- [Task description]: Check each line of the entries for "atoms" and report the ones that have it.

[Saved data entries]
BEGIN

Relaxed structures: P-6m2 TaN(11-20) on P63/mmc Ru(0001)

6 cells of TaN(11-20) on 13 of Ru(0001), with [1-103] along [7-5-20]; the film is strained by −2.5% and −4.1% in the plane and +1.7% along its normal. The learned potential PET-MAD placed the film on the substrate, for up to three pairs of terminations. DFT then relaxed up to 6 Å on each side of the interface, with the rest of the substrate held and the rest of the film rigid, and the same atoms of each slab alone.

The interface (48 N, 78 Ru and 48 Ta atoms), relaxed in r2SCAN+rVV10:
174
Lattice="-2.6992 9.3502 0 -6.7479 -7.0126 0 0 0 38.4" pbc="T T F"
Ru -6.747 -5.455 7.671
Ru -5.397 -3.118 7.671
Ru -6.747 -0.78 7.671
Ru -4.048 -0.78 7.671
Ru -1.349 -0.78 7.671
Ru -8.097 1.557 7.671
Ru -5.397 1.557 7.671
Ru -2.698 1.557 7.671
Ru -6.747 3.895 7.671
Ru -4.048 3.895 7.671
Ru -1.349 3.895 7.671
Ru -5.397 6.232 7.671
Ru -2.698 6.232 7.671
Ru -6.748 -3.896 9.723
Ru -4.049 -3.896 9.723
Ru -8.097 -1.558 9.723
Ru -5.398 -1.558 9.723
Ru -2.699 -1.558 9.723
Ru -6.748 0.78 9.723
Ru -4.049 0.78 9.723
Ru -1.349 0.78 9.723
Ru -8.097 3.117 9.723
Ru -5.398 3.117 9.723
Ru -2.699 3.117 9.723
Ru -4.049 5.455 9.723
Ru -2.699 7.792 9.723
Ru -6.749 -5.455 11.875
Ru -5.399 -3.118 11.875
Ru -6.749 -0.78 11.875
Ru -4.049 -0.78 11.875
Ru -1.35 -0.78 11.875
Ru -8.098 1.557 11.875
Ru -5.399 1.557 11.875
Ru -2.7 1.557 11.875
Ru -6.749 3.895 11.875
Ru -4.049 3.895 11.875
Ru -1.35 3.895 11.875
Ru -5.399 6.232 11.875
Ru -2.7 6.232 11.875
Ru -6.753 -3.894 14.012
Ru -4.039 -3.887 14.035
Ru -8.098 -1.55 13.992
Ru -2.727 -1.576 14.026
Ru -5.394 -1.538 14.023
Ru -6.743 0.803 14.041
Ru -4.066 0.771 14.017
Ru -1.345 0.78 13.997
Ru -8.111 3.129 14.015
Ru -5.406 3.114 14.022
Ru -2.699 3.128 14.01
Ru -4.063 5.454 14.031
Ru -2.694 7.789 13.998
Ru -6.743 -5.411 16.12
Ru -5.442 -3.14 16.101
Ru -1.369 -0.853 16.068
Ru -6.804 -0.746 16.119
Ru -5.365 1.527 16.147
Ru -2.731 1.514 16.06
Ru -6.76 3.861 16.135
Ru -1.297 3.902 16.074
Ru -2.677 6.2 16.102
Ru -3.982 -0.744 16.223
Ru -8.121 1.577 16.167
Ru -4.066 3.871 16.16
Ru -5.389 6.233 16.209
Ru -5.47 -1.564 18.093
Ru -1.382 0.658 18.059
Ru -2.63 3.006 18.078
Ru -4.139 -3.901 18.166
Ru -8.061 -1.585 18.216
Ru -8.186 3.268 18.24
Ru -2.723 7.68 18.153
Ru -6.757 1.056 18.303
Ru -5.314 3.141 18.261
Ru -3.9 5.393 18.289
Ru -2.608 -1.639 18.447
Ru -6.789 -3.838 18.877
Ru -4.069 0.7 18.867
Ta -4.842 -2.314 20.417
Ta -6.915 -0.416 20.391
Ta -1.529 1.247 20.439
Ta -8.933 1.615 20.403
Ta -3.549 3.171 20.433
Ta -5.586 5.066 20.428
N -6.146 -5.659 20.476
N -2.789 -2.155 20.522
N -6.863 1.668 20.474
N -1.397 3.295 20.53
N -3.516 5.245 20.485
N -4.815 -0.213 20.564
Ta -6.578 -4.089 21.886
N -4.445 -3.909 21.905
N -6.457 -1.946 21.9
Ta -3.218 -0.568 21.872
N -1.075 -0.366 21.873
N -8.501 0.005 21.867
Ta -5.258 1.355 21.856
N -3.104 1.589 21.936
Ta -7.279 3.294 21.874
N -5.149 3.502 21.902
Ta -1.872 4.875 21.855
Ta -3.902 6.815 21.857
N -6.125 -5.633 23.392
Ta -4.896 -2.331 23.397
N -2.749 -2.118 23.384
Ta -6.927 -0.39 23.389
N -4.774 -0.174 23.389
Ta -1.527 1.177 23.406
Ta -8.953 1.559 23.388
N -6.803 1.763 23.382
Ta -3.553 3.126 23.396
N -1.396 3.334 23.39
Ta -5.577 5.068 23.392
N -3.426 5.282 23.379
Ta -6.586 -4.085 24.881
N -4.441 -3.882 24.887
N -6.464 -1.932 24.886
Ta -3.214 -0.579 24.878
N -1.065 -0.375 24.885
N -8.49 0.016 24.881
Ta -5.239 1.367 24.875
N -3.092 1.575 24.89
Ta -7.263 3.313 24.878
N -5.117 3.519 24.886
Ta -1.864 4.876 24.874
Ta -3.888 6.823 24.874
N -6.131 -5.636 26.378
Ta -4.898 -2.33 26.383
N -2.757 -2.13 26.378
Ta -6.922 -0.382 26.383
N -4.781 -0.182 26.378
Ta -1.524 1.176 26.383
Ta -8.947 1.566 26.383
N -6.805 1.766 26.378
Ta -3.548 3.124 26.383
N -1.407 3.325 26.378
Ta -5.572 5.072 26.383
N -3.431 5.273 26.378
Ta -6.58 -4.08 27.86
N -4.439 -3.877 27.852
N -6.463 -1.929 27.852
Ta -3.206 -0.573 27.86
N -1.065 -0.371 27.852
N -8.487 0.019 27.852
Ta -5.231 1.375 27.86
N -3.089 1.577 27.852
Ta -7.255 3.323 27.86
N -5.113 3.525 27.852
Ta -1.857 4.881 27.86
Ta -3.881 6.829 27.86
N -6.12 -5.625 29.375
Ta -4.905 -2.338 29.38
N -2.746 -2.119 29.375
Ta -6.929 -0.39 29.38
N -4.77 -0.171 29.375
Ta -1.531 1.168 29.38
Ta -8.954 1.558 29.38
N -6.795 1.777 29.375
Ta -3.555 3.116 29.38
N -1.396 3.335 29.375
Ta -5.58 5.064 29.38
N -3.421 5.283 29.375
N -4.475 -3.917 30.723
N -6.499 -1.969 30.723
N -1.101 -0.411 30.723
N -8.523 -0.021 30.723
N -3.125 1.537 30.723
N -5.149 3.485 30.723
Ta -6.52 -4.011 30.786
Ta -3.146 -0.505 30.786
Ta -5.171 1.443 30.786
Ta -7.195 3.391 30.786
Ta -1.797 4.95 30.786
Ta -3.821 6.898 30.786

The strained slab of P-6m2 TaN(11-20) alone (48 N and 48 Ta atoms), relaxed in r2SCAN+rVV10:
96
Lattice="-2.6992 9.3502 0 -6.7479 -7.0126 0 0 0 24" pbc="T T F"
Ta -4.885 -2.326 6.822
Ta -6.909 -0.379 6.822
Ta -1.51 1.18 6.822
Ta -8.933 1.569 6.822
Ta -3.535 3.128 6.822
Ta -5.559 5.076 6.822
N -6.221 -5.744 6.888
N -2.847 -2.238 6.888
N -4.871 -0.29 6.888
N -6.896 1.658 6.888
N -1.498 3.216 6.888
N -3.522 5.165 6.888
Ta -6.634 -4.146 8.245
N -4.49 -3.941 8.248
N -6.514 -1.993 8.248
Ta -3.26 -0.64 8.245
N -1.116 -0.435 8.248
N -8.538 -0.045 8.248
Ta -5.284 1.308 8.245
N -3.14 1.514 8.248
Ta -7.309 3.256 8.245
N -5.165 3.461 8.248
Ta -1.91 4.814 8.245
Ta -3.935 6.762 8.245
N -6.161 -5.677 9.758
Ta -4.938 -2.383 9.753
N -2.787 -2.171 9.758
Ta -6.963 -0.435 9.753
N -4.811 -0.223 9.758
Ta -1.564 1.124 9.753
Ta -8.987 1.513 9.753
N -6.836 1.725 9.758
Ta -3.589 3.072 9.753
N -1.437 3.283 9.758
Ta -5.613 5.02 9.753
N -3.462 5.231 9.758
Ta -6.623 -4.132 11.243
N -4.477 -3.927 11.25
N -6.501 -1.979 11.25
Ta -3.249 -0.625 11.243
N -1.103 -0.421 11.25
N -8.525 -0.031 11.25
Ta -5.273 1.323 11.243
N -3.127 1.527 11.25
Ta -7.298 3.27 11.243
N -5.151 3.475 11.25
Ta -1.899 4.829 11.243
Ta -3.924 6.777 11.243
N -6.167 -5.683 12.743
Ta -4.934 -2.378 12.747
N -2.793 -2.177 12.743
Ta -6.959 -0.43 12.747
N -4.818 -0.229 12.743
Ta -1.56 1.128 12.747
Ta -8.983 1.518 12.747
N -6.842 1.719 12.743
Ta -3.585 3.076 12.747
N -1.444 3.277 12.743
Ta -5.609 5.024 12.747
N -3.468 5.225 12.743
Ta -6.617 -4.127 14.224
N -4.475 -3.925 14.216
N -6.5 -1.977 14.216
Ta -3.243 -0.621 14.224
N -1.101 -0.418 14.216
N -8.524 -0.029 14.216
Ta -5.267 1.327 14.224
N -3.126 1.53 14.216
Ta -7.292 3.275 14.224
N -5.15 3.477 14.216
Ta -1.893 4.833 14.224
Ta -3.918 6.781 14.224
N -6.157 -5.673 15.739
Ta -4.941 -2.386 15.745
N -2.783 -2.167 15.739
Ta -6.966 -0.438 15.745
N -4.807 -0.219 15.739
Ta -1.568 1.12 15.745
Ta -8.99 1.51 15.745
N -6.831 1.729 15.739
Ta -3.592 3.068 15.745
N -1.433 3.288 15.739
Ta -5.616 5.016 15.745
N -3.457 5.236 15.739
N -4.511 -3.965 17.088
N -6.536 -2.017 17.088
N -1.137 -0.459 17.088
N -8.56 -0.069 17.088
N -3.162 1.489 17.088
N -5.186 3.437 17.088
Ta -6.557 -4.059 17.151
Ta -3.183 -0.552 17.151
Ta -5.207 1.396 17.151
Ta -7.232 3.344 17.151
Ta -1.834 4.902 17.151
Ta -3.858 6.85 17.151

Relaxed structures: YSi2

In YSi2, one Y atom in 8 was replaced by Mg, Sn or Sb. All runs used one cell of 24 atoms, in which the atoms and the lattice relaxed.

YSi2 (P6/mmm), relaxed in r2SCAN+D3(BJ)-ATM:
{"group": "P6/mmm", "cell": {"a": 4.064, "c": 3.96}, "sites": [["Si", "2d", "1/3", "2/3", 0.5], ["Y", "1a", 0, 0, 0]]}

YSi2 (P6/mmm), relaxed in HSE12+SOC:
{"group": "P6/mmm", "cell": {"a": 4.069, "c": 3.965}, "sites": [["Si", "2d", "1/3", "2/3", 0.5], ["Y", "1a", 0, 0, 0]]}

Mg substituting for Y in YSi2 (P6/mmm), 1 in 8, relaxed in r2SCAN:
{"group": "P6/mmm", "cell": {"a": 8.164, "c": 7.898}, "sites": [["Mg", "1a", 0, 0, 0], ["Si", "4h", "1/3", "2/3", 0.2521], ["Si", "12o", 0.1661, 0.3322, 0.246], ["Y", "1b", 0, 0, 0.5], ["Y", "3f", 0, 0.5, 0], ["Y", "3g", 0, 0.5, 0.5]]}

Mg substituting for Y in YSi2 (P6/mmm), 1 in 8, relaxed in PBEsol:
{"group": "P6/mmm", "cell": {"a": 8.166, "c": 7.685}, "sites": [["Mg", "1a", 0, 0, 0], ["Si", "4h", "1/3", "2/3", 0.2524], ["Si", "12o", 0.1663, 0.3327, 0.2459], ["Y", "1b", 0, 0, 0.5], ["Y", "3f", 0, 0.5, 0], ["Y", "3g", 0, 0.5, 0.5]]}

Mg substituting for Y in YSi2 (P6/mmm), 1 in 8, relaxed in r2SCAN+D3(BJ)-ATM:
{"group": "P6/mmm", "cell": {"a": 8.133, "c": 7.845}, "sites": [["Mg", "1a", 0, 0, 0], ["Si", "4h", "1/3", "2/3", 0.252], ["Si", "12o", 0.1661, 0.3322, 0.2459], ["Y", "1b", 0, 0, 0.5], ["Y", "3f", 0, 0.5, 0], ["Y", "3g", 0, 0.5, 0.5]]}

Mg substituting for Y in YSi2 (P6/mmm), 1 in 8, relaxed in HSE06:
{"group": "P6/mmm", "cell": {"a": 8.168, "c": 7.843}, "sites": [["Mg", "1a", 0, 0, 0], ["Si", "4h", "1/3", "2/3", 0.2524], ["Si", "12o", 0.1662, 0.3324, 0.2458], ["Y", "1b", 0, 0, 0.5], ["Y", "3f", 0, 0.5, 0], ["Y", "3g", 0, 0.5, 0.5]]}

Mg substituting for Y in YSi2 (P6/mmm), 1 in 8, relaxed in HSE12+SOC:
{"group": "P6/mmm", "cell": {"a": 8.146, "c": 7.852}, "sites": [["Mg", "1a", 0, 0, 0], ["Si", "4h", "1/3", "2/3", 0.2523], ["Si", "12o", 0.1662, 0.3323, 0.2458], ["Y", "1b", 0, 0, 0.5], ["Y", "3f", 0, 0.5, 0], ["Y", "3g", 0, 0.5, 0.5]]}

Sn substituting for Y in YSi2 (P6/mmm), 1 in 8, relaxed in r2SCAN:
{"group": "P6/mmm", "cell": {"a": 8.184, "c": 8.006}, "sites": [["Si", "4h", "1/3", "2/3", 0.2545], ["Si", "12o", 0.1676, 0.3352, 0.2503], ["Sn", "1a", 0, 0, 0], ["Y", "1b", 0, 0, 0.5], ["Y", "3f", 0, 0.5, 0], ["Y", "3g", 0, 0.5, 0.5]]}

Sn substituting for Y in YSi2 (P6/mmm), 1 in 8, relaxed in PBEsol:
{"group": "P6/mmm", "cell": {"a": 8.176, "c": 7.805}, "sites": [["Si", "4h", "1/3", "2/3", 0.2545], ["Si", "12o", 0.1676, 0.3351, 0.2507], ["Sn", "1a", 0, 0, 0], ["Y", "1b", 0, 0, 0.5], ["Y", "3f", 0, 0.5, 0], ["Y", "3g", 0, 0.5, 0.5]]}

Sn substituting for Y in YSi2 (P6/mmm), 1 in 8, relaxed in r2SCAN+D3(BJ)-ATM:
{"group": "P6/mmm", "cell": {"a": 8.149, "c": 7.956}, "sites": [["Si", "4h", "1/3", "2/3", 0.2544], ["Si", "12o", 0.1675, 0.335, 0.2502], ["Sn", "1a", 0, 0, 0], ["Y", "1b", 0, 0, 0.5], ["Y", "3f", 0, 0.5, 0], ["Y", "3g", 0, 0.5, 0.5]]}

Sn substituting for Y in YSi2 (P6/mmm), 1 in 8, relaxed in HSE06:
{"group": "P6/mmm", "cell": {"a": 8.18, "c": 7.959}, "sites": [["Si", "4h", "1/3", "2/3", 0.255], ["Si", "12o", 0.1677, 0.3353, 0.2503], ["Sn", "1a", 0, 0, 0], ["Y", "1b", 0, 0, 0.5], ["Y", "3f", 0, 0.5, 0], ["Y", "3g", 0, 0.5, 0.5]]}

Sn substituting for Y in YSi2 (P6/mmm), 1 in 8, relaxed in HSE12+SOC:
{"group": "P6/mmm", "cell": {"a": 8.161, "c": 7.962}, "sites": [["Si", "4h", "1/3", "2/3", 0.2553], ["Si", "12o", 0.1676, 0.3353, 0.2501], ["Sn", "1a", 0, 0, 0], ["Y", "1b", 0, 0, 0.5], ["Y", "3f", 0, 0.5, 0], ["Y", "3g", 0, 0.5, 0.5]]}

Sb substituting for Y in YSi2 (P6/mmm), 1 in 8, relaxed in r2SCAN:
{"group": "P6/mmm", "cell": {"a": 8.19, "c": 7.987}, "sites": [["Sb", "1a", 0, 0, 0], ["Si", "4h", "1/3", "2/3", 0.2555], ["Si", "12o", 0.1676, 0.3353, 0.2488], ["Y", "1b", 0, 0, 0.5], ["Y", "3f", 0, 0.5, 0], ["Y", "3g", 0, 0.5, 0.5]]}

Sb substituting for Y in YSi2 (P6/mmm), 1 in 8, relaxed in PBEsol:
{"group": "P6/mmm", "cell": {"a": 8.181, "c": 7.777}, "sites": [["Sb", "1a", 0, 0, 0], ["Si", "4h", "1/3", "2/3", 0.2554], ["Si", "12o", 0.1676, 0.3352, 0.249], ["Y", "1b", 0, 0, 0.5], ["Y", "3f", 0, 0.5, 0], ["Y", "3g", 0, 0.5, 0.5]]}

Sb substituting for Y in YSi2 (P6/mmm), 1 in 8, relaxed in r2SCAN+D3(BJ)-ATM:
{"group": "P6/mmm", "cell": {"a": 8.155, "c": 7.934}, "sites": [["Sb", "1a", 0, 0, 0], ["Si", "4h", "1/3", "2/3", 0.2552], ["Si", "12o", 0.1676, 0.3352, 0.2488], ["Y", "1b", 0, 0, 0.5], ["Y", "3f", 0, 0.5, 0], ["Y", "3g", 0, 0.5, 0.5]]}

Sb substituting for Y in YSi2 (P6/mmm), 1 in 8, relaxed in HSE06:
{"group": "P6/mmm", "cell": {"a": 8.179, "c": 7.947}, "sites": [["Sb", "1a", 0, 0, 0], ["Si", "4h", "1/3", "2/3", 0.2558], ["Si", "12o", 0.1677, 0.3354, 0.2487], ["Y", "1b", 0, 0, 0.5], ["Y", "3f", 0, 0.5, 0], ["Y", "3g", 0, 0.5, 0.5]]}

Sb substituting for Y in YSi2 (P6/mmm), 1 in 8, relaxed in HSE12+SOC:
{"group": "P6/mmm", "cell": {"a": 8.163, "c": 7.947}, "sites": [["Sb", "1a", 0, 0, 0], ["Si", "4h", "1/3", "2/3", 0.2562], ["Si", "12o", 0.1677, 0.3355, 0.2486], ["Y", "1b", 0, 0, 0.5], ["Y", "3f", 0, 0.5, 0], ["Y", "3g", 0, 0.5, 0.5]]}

END

- [Solution below]:
6 cells of TaN(11-20) on 13 of Ru(0001), with [1-103] along [7-5-20]; the film is strained by −2.5% and −4.1% in the plane and +1.7% along its normal. The learned potential PET-MAD placed the film on the substrate, for up to three pairs of terminations. DFT then relaxed up to 6 Å on each side of the interface, with the rest of the substrate held and the rest of the film rigid, and the same atoms of each slab alone.
The interface (48 N, 78 Ru and 48 Ta atoms), relaxed in r2SCAN+rVV10:
The strained slab of P-6m2 TaN(11-20) alone (48 N and 48 Ta atoms), relaxed in r2SCAN+rVV10:
In YSi2, one Y atom in 8 was replaced by Mg, Sn or Sb. All runs used one cell of 24 atoms, in which the atoms and the lattice relaxed.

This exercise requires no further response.